## What to produce
In the listing below, find the line holding "According to PBEsol, La2PAs" and the line holding "trigonal WVS3Se &". Write out those two lines and all lines between, exactly, and nothing more.
--- Task data ---
Calculated properties

At the MS-B86bl level, Pb2SnCdTe4 (R3m, no. 160) (R3m chemical order, 10% hetero-pairs) (remark: doubtful: it includes the strain energy of another functional's geometry) shows an energy relative to the R-3m order of 0.172 meV/atom.

According to optB86b-vdW, CaZrN2 (R-3m) (P2/m order with 50% unlike pairs) (remark: doubtful: it includes the strain energy of another functional's geometry) has an energy relative to the R-3m order of -0.005 meV/atom.

According to SOGGA, CdSn3Se4 (R-3m) (R3m order with 12% unlike pairs) (remark: doubtful: it includes the strain energy of another functional's geometry) has an energy relative to the R-3m order of -7.442 meV/atom.

According to TM, Y5Ti3N8 (I4/mmm) (C2/m order with 58% unlike pairs) (remark: doubtful: it includes the strain energy of another functional's geometry) has an energy relative to the R-3m order of 70.89 meV/atom.

According to vdW-DF-cx, ordered Hf0.75Zr0.25S2 (P2/m, no. 10) (remark: doubtful: it includes the strain energy of another functional's geometry) has an energy relative to the R-3m order of 0.103 meV/atom.

According to vdW-DF-C09, PdAu (Fd-3m) (remark: doubtful: it includes the strain energy of another functional's geometry) has an energy relative to the R-3m order of -0.305 meV/atom.

At the optPBE-vdW level, ordered ScAs0.5Sb0.5 (R-3m, no. 166) (P2/m chemical order, 50% hetero-pairs) (remark: doubtful: it includes the strain energy of another functional's geometry) shows an energy relative to the R-3m order of 0.006 meV/atom.

According to MACE-MPA-0 (machine-learned potential), La2InTe (P2/m, no. 10) (remark: doubtful) has an energy relative to the R-3m order of 4.383 meV/atom.

According to HSE06, SrScS2 (P4/mmm, no. 123) (remark: doubtful: it includes the strain energy of another functional's geometry) has an energy relative to the R-3m order of 167.2 meV/atom.

According to PBEsol, La2PAs (Fd-3m) has an energy relative to the R-3m order of 0.003 meV/atom.

According to RPA@r²SCAN, Sb2AsTe (C2/m, no. 12) (P2/m chemical order, 50% hetero-pairs) (remark: doubtful: it includes the strain energy of another functional's geometry) has an energy relative to the R-3m order of 1.424 meV/atom.

At the HSE06 level, LiYbTe2 (Imma) shows an energy relative to the R-3m order of 55.22 meV/atom.

According to BEEF-vdW, La4AgZn2Al (C2/m, no. 12) (chemically ordered, C2/m) (remark: doubtful: it includes the strain energy of another functional's geometry) has an energy relative to the R-3m order of -1.624 meV/atom.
formula & symmetry & case & theory & remark & result & lab value \\
\hline
KGaS3 & Cmc21 & - & PBE0-1/3 & - & theoretical lowest direct bandgap 2.784 eV & - \\
trigonal WVS3Se & P3m1 & - & PBEsol+DMFT & - & maximum long-time d-shell magnetic moment in the paramagnetic phase 0.500 μ_B; largest unscreened (instantaneous) d-shell local moment 1.820 μ_B; quasiparticle mass renormalization 1.475 & - \\
tetragonal InCuNiPd & #119 & - & DFT-r2SCAN & - & theoretical E$_{g}$ 0.00 eV & - \\
hexagonal Cu$_{2}$Ge & #189 & - & optB88-vdW & - & mean atomic volume 13.9 Å3/atom & - \\
tetragonal AuV & #129 & under 16 GPa & BEEF-vdW & - & density of states N(E) averaged over approximately E$_{F}$ ± 0.2 eV 1.159 states/eV per atom; mean Fermi velocity ⟨v$_{F}$⟩ 2.554 10⁵ m/s; degree of spin polarisation around E$_{F}$ 5.09 %; largest atomic spin magnetic moment 0.255 μ_B & - \\
cubic calcium ferrate(IV) & - & - & HSE12 & - & density of states N(E) averaged over approximately E$_{F}$ ± 0.2 eV 0.068 states/eV per atom; degree of spin polarisation around E$_{F}$ 100 %; largest atomic spin magnetic moment 3.680 μ_B & CaFeO3 (Pnma): ordered moment = 3.5 μB (for Fe, the larger of two Fe moments, in a spiral model, at 15 K, by neutron diffraction, on a powder) \\
rhombohedral AlSiTe & #166 & - & optB88-vdW & - & mean atomic volume 27.6 Å3/atom & - \\
HfRuI6 & P-31m & -0.75% biaxial strain in the (0001) plane & PET-MAD-S 1.6+D3(BJ) (machine-learned potential) & without LO-TO splitting & top zone-centre optical mode 198 cm^-1 & - \\
trigonal RhNaRb$_{2}$I$_{6}$ & #164 & - & DFT (LDA) & - & hole effective mass (harmonic mean over directions) 0.836 m0; maximum phonon frequency at Γ (simulation cell) 217.9 cm^-1 & - \\
hexagonal BiTi$_{3}$ & #194 & - & DFT-r2SCAN & - & density of states N(E) averaged over approximately E$_{F}$ ± 0.4 eV 1.288 states/eV per atom; maximum phonon frequency at Γ (simulation cell) 253.8 cm^-1 & - \\
CsKPdGe2 & P-6m2 & -1% biaxial strain in the (10-10) plane & PET-OMAD-S (machine-learned potential) & - & mean atomic volume 40.1 Å3/atom & - \\
tetragonal Al$_{2}$GeTe & #122 & shear strain of +0.75% between the [100] and [001] directions & DFT-r2SCAN & without LO-TO splitting & top zone-centre optical mode 387 cm^-1 & - \\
---
## Answer for the task
According to PBEsol, La2PAs (Fd-3m) has an energy relative to the R-3m order of 0.003 meV/atom.

According to RPA@r²SCAN, Sb2AsTe (C2/m, no. 12) (P2/m chemical order, 50% hetero-pairs) (remark: doubtful: it includes the strain energy of another functional's geometry) has an energy relative to the R-3m order of 1.424 meV/atom.

At the HSE06 level, LiYbTe2 (Imma) shows an energy relative to the R-3m order of 55.22 meV/atom.

According to BEEF-vdW, La4AgZn2Al (C2/m, no. 12) (chemically ordered, C2/m) (remark: doubtful: it includes the strain energy of another functional's geometry) has an energy relative to the R-3m order of -1.624 meV/atom.
formula & symmetry & case & theory & remark & result & lab value \\
\hline
KGaS3 & Cmc21 & - & PBE0-1/3 & - & theoretical lowest direct bandgap 2.784 eV & - \\
trigonal WVS3Se & P3m1 & - & PBEsol+DMFT & - & maximum long-time d-shell magnetic moment in the paramagnetic phase 0.500 μ_B; largest unscreened (instantaneous) d-shell local moment 1.820 μ_B; quasiparticle mass renormalization 1.475 & - \\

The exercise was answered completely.